It’s in the area of social systems that we most exhibit our obliviousness regarding the principle of interdependency. Having worked with various sorts of electronic technology most of my life, this is the area where, on a macro scale, I’m most conscious of that particular blind spot. It’s true that it can be nearly impossible to fully anticipate the social consequences of introducing a new technology, but the blind spot is demonstrated by the fact that there’s often very little serious discussion about it when such technology comes along. More often than not, promoters fill our ears with glowing promises regarding how the technology in question will cure all the world’s ills. Later it turns out that it brings a unique new set of ills with it, which cry for yet more technological solutions.

A new technology shakes up everything, just as a puff of air against one magnet in the Interdependence exhibit sets all the rest a-jiggling. Under some circumstances, when repairs on the Interdependence exhibit are being accomplished, the magnets can be stirred so much that they go nuts and start sticking to one-another willy-nilly. In the same way, new technologies can radically derange our whole social system. Consider how computers and automation have affected the job market and everything else in our lives, including enabling government and private corporations to spy on us to and extent and in ways we never dreamed possible.

While it can be difficult to fully anticipate how changes to systems will affect them, denying or not understanding the principle of interdependence vastly undermines our ability to cope with change. When new technologies come along, a rush to profit from them usually trumps any discussion about whether the technology might have undesirable side-effects, hence we’re woefully unprepared to deal with them in any rational manner when they occur. Ironically, one good place to look for thoughtful ideas about how new technologies might affect our future lives is in the field of science fiction writing.

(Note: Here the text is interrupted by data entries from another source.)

r2SCAN+rVV10//rev-vdW-DF2 predicts that SiCH3* dissociation to CH3* + Si* at the (110) surface of tungsten (remark: not checked against measurements) has a ΔE_rxn (species adsorbed separately) of -0.08 eV.
ωB97X-D3(BJ) gives gaseous Si(GeH3)F3⁺ (doublet, cation of: trifluoro(germyl)silane) a charge on the Si atom from Hirshfeld population analysis (HPA) of 0.74 e, a Hirshfeld charge on the germyl ligand of 0.58 e, a Hirshfeld (stockholder) charge of each F atom of -0.11 e, a Hirshfeld spin population on the Si atom of 0.35, a Hirshfeld spin population on the germyl ligand of 0.48 and a Hirshfeld spin population on each F atom of 0.06.
rev-vdW-DF2 gives the dissociation of SiHCH3* into SiCH3* and H* on the Si-terminated TiSi(210) surface (lattice parameters b < c < a) a stretched Si-H bond length in the TS geometry (bond breaking) of 2.11 Å, a magnitude of the TS imaginary frequency with the slab atoms held fixed of 448 1/cm, a net Bader charge of the adsorbate at the transition state of -0.62 e and a ZPE difference between transition state and initial state of -0.10 eV.
r2SCAN+rVV10//rev-vdW-DF2 predicts that the step in which adsorbed Ti(NH)F3 and adsorbed H react to give adsorbed Ti(NH)F2 and adsorbed HF on N/Ti-terminated TiN(100) (remark: the same calculation in rev-vdW-DF2 missed its lab check; freeing the products takes more than this barrier; only an estimate, as no saddle converged; a reactant or product has no intact minimum) has an activation barrier from reactants adsorbed at infinite separation of 2.01 eV.
r2SCAN meta-GGA gives a Zn atom (bonded to 4 O; 2.94 Å from the defect) at an O vacancy holding two H (charge 0; as two H on metals; the missing O was bonded to 3 In and 1 Zn; nearest metals In at 2.1 Å, In at 2.3 Å, Zn at 2.3 Å, In at 2.4 Å and Zn at 2.9 Å) in glassy InGaZnO4 (remark: such values missed their lab check; a learned potential made the glass; includes a lasting rearrangement of the glass) a C_Q (e²qQ/h) of ⁶⁷Zn of 16.5 MHz and a quadrupole asymmetry parameter η of 0.30.
transition-state theory on r2SCAN+rVV10 gives the reaction Si-O + HF → Si-F + H-O of one molecule with one Si-O bond in densified amorphous SiO2 (at one 1.62 Å bond picked as typical, with the attacked Si bonded to 4 O, and the leaving O to 2 Si at an angle of 139° to the bond) (remark: not checked against measurements; the glass is a bond-switching model; rough, as the saddle's unstable mode wasn't resolved; the attacked bond doesn't fully break; no tunnelling or back reaction) a log10 of the pre-exponential factor in s⁻¹ at 25 °C, including the zero-point contribution of 12.9, a lg k at 400 °C (rate constant k in s⁻¹, reactant molecule already beside the bond) of 4.2, a log10 of the number of reactions per bond per second at 400 °C when equilibrated with the gas at 1 bar of -2.8, a log10 of the pre-exponential factor in s⁻¹ at 400 °C, including the zero-point contribution of 12.5, a lg k at 900 °C (rate constant k in s⁻¹, reactant molecule already beside the bond) of 7.5 and a log10 of the number of reactions per bond per second at 900 °C when equilibrated with the gas at 1 bar of 0.7.
ωB97X-D3(BJ) predicts that the reactant complex of the gas-phase reaction Hf(N(CH3)2)4 + cyclo[NHSiH2NHSiH2] → Hf(cyclo[NSiH2NHSiH2])(N(CH3)2)3 + HN(CH3)2 (singlet; second reactant: a molecular model of a silazane ring of two Si; surface modeled: silicon nitride) has a Σq_Hirshfeld (atoms of reactant 1) of 0.06 e.
TASK on r2SCAN geometries predicts that GaAs (F-43m) with Ge on 1.56% of the As sites (3.4×10²⁰ cm⁻³) (periodic array of neutral dopants, at the undoped r2SCAN lattice, no spin-orbit coupling) (remark: not checked against measurements) has a doping-induced valence band edge shift (aligned at the host cores) of 0.088 eV, a spectral weight retained by the valence band edge of 92 %, a Ge share of the VB edge of 4.9 %, a CBM shift upon doping, with host-core alignment of 0.036 eV, a band-unfolding weight of the CBM state of 98 % and a percentage contribution of germanium to the conduction band minimum (CBM) of 0.4 %.
DD-PBE0 predicts that O vacancy in amorphous In–Ga–Zn–O with a cation ratio In:Ga:Zn of 1:1:4 (simulation cell of 156 atoms, sample ID 2, Fermi level at the conduction band bottom, energies vs. ½O2) (remark: a learned potential made the glass; not checked against measurements; corrected for the glass's own relaxation) has an E_f at the most stable site (q = +2) of 2.72 eV.
ωB97M(2)//PBE0-D3(BJ) gives the gas-phase reaction CH3C(CH2)NC(CH3)NCCH2 → CH3C(CH2)NCCH2 + CH2CNH (remark: the same calculation in ωB97M-V missed its lab check on main-group barriers) an activation enthalpy at 298 K (one step) of 232.3 kJ/mol.
optB88-vdW//r2SCAN+rVV10 predicts that an inhibitor layer of butanal (bound by butanal → C4H7O* + H*) on bare C54-TiSi2(001) (1.57 nm² cell) (remark: r2SCAN+rVV10 missed its lab check on layers' densities and losses; the slab has a lower form) has a reaction energy per newly adsorbed molecule as the surface density rises from 1.3 to 1.9 molecules/nm² of -1.78 eV, a reaction energy per newly adsorbed molecule as the surface density rises from 1.9 to 2.6 molecules/nm² of -1.48 eV, a reaction energy per newly adsorbed molecule as the surface density rises from 2.6 to 3.2 molecules/nm² of -1.34 eV, a reaction energy per newly adsorbed molecule as the surface density rises from 3.2 to 3.8 molecules/nm² of -0.96 eV and a reaction energy per newly adsorbed molecule as the surface density rises from 3.8 to 4.5 molecules/nm² of -0.60 eV.
HSE06 hybrid DFT gives P on O's site in MgO (space group Fm-3m) (net spin 0 μB at charge +3 and 1 μB at charge +2) (remark: it has rearranged away from the named sites; a lower electronic state was found; one charge is never the lowest (negative U); such values missed their lab check) a relaxation energy in charge state +3, from the equilibrium geometry of charge state +2 of 2.94 eV and a relaxation energy in charge state +2, from the equilibrium geometry of charge state +3 of 2.91 eV.
PBE0-D3(BJ)//ωB97X-D3(BJ) gives the gas-phase dissociative ionization e⁻ + AlH2(NEt2) → AlH2⁺ + NEt2 + 2 e⁻ (remark: not checked against measurements) a thermodynamic threshold energy at 0 K of 11.00 eV.
B3LYP-D4/C-PCM predicts that the second transition state in the aqueous cleavage of the Si-N bond of Si(OH)-NH at a corner of the cage Si4(NH)6, whose other corners bear H (a cluster model of silicon nitride) by water (helped by H3PO4) (3 further explicit waters, etchant at 1 mol/L, associative path; at this point: H transfer) has a distance between the central Si and the leaving N of 1.798 Å and an imag. freq. (abs. value) of 390 1/cm.
r2SCAN with HSE06 band edges gives C_N in boron nitride (BN) (space group F-43m) (under the most favourable growth conditions for the dopant, Δμ_C = 0 eV and Δμ_N = -2.47 eV relative to the elemental phases) (remark: the defect may not keep this charge in a larger cell; not checked against measurements) a defect formation energy of the +1 charge state for EF at the valence band edge of 2.67 eV.
transition-state theory on rev-vdW-DF2//r2SCAN+rVV10 (no better than guessing on published processes) gives the initial uptake of (cyclopentadienyl)tris(dimethylamido)hafnium after the inhibitor trichloro(propyl)silane (100 Pa; a full layer wherever it stays) on bare W(110) versus amorphous SiO2 with 4.1 OH per nm² (precursor at 10 Pa) (remark: this method missed its lab check on sticking probabilities; first steps on ideal surfaces, not a film's selectivity; one patch of a glass that a learned potential made; the slab has a lower form; this approach missed its lab check on selectivity; uptake on W(110) is rough) an orders of magnitude by which uptake on W(110) is faster than on SiO2 at 150 °C of -7.0 and an orders of magnitude by which uptake on W(110) is faster than on SiO2 at 250 °C of -7.8.
one-shot HSE06 on r2SCAN+rVV10 orbitals and geometries predicts that a free-standing (-101) film of 8 cation layers cut from monoclinic (P21/c) HfO2 (with 3 NH3 taken up on each face per 35 Å² cell) (remark: not checked against measurements; some molecules are loosely bound and turn easily; sensitive to the arrangement of H; the k-mesh can miss a band edge) has an ionization energy of the surface with the higher vacuum level of 5.44 eV and an ionization energy (IE) on the side with the lower vacuum energy of 4.92 eV.
LAK ΔSCF on r2SCAN geometries predicts that an O atom (neighbours In at 2.09 Å (which has 5 O), In at 2.13 Å (4 O), In at 2.29 Å (6 O), In at 2.30 Å (6 O); 2.55 Å from the defect) at an O vacancy (charge +2; the missing O was bonded to 3 In; nearest metals In at 2.2 Å, In at 2.5 Å, Ga at 2.7 Å, Zn at 2.7 Å and Zn at 2.8 Å) in amorphous In-Ga-Zn-O (In:Ga:Zn = 2:1:1) (remark: not checked against measurements; a learned potential made the glass; includes a lasting rearrangement of the glass; without the cell's charged background, about 0.2 eV higher per unit of positive charge) has an EB(O 1s) − ⟨EB(O 1s, defect-free film)⟩ of 0.58 eV.
rev-vdW-DF2 predicts that CH2C(C)CH2O* dissociation to CH2C(C)CHO* + H* at the (10-15) surface of ruthenium has a stretched C-H bond length in the TS geometry (bond breaking) of 1.45 Å, a magnitude of the TS imaginary frequency with the slab atoms held fixed of 926 1/cm, a net Bader charge of the adsorbate at the transition state of -1.19 e and a ZPE difference between transition state and initial state of -0.22 eV.
ωB97X-D3(BJ) predicts that gaseous SeMe(NCO) (name: (isocyanato)(methyl)selenium) has a charge on the Se atom from Hirshfeld population analysis (HPA) of 0.15 e, a sum of Hirshfeld atomic charges over the CH3 ligand of 0.04 e and a Hirshfeld charge on the isocyanato ligand of -0.20 e.
B2GP-PLYP-D3(BJ)//ωB97X-D3(BJ) gives the appearance of Cl⁺ from gaseous NiCl2 under electron impact (co-products: NiCl + 2 e⁻) (remark: not checked against measurements; spin-contaminated; an electronic state is unsure) a thermodynamic threshold energy at 0 K of 17.17 eV.
HISS gives the N_O defect in a-In-Ga-O (In/Ga = 1/2) (relative to half a molecule each of N2 and O2, electron chemical potential at the CBM, O site originally bonded to Ga at 1.86, 1.87 and 2.06 Å) (remark: a learned potential made the glass; not checked against measurements, and a related check on crystals missed; one site in one model) a ΔEf (charge +1) of 6.53 eV and a ΔEf (charge -1) of 3.56 eV.
r2SCAN+rVV10 gives Pd4 cluster adsorbed on clean GaN(10-10) (most favorable adsorption geometry found, cluster unreacted with the surface) (remark: this method missed its lab check; this method wrongly makes the bulk metal magnetic) an energy per atom relative to the bulk metal of 1.06 eV.
ωB97M-V//ωB97X-D3(BJ) predicts that the dissociation of PtS⁺ in vacuum into a neutral platinum atom and a singly charged sulfur cation (remark: not checked against measurements; includes a large, rough spin-orbit shift; a ground state's spin is unsure) has a fragmentation energy at 0 K of 5.05 eV.
B2GP-PLYP-D3(BJ)//ωB97X-D3(BJ) predicts that the dissociative attachment of a free electron to C3F6 (gas phase, products CF2CFCF2⁻ and F) (parent molecule: hexafluoropropene) (remark: not checked against measurements) has a thermodynamic threshold energy at 0 K of 3.57 eV.
r2SCAN + T-matrix and Boltzmann transport gives O_i in beta-trisilicon tetranitride (isotropic average, with 1e20 neutral defects per cm³) (remark: this method missed its lab check; this method makes the pure crystal's conductivity far too high) a defect contribution to the thermal resistivity at 300 K of 2.5 m K/kW.
a collision-limit estimate on ωB97M-V//PBE0-D3(BJ) predicts that the gas-phase reaction Ni(CO)3(NH3) → Ni(CO)3 + NH3 (remark: not checked against measurements) has an upper bound on log10(k∞/s⁻¹) at 200 °C of 11.3, an upper bound on log10(k∞/s⁻¹) at 300 °C of 12.4 and an upper bound on log10(k∞/s⁻¹) at 400 °C of 13.1.
ωB97M-V//ωB97X-D3(BJ) gives the gas-phase dissociative ionization e⁻ + SnMe3(NC4H8) → SnMe2(NC4H8) + CH3⁺ + 2 e⁻ (ligand: pyrrolidino) (remark: not checked against measurements) a thermodynamic threshold energy at 0 K of 12.59 eV.
ωB97M-V//ωB97X-D3(BJ) gives the gas-phase dissociation BCl(OMe)⁻ → BCl⁻ + OCH3 (remark: not checked against measurements) a fragmentation energy at 0 K of 5.14 eV.
r2SCAN + spin-orbit coupling predicts that PdNiGe (space group P4/nmm) (r2SCAN-relaxed structure) has a (ρ₀λ)_a, constant mean free path of 25.9 ×10⁻¹⁶ Ω m², a (ρ₀λ)_c, constant mean free path of 30.2 ×10⁻¹⁶ Ω m² and a resistivity × mean free path (constant MFP, based on direction-averaged conductivity) of 27.2 ×10⁻¹⁶ Ω m².
spin-polarized r2SCAN+rVV10 on geometries relaxed without spin gives tetragonal (P4mm) BaTiO3(001) sandwiched between RuO2-terminated SrRuO3(001) electrodes under short-circuit conditions (17 cation planes thick, ending in BaO, cubic perovskite SrRuO3 strained to fit the film, abrupt single-domain model, with Ca in place of all the outermost cations at its top interface, at the bottom electrode) (remark: the same calculation in r2SCAN+rVV10 missed its lab check; sensitive to spin; a band edge is near the Fermi level in r2SCAN+rVV10, so carriers may spill into the film; includes any change in the interface's bonding) an electron barrier change ΔΦn upon polarization switching (away from the electrode minus toward it) of 0.75 eV.
r2SCAN+rVV10 gives wurtzite GaN:Sc with 33.3% cation substitution and Sc columns running along the c axis (mechanically free, Ga32Sc16N48 cell, homogeneous polarity inversion along the layered hexagonal pathway) (remark: this method missed its lab check; real films switch at far lower fields) an intrinsic coercive field for forward switching, from the steepest slope of the energy path of 23.3 MV/cm and an Ec (intrinsic, max. path slope, backward) of 23.3 MV/cm.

When smaller-scale systems are considered, many people are only marginally conscious of interdependency effects. Where I’ve noticed this phenomenon most obviously is right here at Mindport. We’ve been in existence for nearly 19 years, and quite a number of employees have come and gone. Over that time those of us who have endured over long periods have become increasingly aware of how the problems of individual employees or the introduction of a new employee radically affects the culture of the whole group. After all this time, we’ve come to expect it. We can’t necessarily anticipate what effect the arrival or departure of a group member will have, but at least we’re prepared that there will be emotional consequences, often positive, but sometimes confusing, accruing from such changes of personnel. These fluctuation of emotional tides have taught all of us who work at Mindport a great deal about our own interdependence with our fellow workers and with our visitors as well.